Now that the newness of the school year has worn off, you may be noticing that your kids are already getting tired of doing their homework.
To set your children up for success at school, parents need to be proactive at home. Experts say providing a positive, organized and scheduled environment will allow your child to grow into a self-directed, successful student.
When the bell rings in Mrs. Shinn's class at Fulbright Elementary, her students know just what to do. After teaching for 21 years, Bridget Shinn knows the value of keeping students on a schedule.
This teacher of the year believes the routine gives her kids a sense of comfort and security. That's something she wants parents to try to implement after school as well.
"Really, the best thing for school-aged children is a routine all day. You know bedtime routine, dinner routine, everything really routine and structured. That is a safety feature for them."

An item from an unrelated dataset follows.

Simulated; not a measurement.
{"formula": "Sc2Pd4In3", "space_group": "P-3m1", "property": "orbital make-up of the electronic states", "method": {"name": "r²SCAN, with Löwdin's projections of the states", "program": "our DFT code", "known_error": "In our tests on 61 crystals, our DFT code and VASP agreed within 0.05 eV on a centre and 1 point on a share nine times in ten, but another choice of orbitals often changes a share by 10 to 60% of itself, and typically moves a centre by 0.1 eV, or by 0.3 for an early metal's d and 0.7 for a metal's p."}, "notes": ["Our DFT code projects the states on free atoms' orbitals, made orthogonal by Löwdin's method, and our own script averages over energy, so counts and shares are approximate.", "A shell's centre is the mean energy of the middle 80% of its filled states, over all its element's atoms, and its marks are the means around their 10% and 90% points. Its count includes its share of the bonds, so a formally empty shell has one too.", "Energies are from the Fermi level, and states are counted down to −12 eV, or −17 for Sc 3d, In 5s and In 5p. A shell may have gaps between its marks, so its centre is a mean and needn't be a level. Weight in a distant band can pull a mark far out, and the centre too.", "Densities of states are of both spins, and are converged to about 5%, except beside narrow peaks and in dips. Those at the Fermi level are averaged over about 0.1 eV, so beside a steep edge they take in its tail.", "The rest of the states lies in shells that aren't named, such as most elements' outer s, or in no orbital, as between the atoms. Most metals' empty p shells aren't projected on, so their neighbours' counts and shares take in part of that weight.", "The d shell of Sc is wide enough to take in part of the neighbours' states, so its weight in the filled states and at the Fermi level can be too high.", "These states are calculated without spin–orbit coupling, which would split In 5p."], "structure": {"cell": {"a": 4.645, "c": 8.716}, "sites": [["Sc", "2d", "1/3", "2/3", 0.2128], ["Pd", "2c", 0, 0, 0.3344], ["Pd", "2d", "1/3", "2/3", 0.8978], ["In", "1a", 0, 0, 0], ["In", "2d", "1/3", "2/3", 0.5814]], "relaxed_in": "r²SCAN", "starting_structure": "a calculated one from the Alexandria database"}, "values": {"filled_shells": {"Sc 3d": {"electrons_per_atom": 1.7, "centre_eV": -2.47, "lower_mark_eV": -5.4, "upper_mark_eV": -0.3}, "Pd 4d": {"electrons_per_atom": 9.3, "centre_eV": -3.35, "lower_mark_eV": -4.5, "upper_mark_eV": -2.1}, "In 5s": {"electrons_per_atom": 1.1, "centre_eV": -6.26, "lower_mark_eV": -8.5, "upper_mark_eV": -1.7}, "In 5p": {"electrons_per_atom": 2.3, "centre_eV": -3.17, "lower_mark_eV": -6.3, "upper_mark_eV": -0.5}}, "states_at_the_fermi_level_per_eV_per_atom": 0.42, "mean_states_per_eV_per_atom_in_ranges_from_the_fermi_level": {"−1.5 to 0 eV": 0.45, "−0.3 to 0 eV": 0.47, "0 to 0.3 eV": 0.41, "0 to 1.5 eV": 0.52}, "shares_at_the_fermi_level_percent": {"Sc 3d": 35, "In 5p": 31, "Pd 4d": 22, "In 5s": 3, "the rest": 9}, "states_at_the_fermi_level_per_eV_per_atom_of_its_element": {"Sc 3d": 0.66, "Pd 4d": 0.2, "In 5s": 0.036, "In 5p": 0.39}}, "ground_state": {"method": "r²SCAN", "program": "our DFT code", "energy_above_hull_meV_per_atom": 59, "magnetic_order": "none"}, "notes_on_the_results": {"notes": ["Within 1.5 eV of the Fermi level the density of states, per eV and atom and averaged over about 0.1 eV, is highest (0.74) at +1.25 eV. Within 1.5 eV of the Fermi level it is lowest (0.35) at −1.10 eV."]}, "run_times": {"this_property": ["Our DFT code, r²SCAN single point with density of states (9 atoms, 324 k-points, 2,048-point k-mesh for the density of states): 20 s on 16 vCPUs (AMD EPYC)."]}}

Sticking to a schedule also insures growing minds and bodies get the 8 to 10 hours of sleep school-age kids need each night.
Shinn also suggests parents
-Try to establish a strong and positive relationship with the teacher
- Monitor grades
- Keep in mind all students can have a bad day or two, but if a pattern emerges, find out why
- Don't rescue your kids - when they forget homework or lunch, let them learn from the natural consequences that follow
- Eat dinner together as a family so you can talk to your kids to find out the good and bad parts of their day
- Establish a plan for homework
"Having a homework station, a place where the child that is his or her space to work and it is quiet," said Shinn.
Clarke Delp, a professional organizer with Clutter Bug LLC and mother of two, knows all about creating quiet, organized study spaces. Having everything your child will need to complete their homework in place and ready to go eliminates excuses and delays.
"The last thing I want the child to do is to have to get up, get distracted, go downstairs, search for paper and then you know what he's going to end up watching TV for 10-15 minutes and then I'm going to have to get on him," said Delp. "Once he's up here, I don't want him to have to go back downstairs until his work is done."
Having the pencils already sharpened, good, even lighting, a chair that doesn't move, no toys, no TV, no music - all helps a child keep their focus on their work.
When children are young and need a parent's help more, Delp says doing homework in the kitchen can work, if the surroundings are quiet. The goal is to set up an organized routine and environment that your child carries with them through life.
"You have to let them be the organized student, that's the goal for them and for you to let them become it. It does take some time. It will involve you and eventually you have to pull away and they have to do it on their own."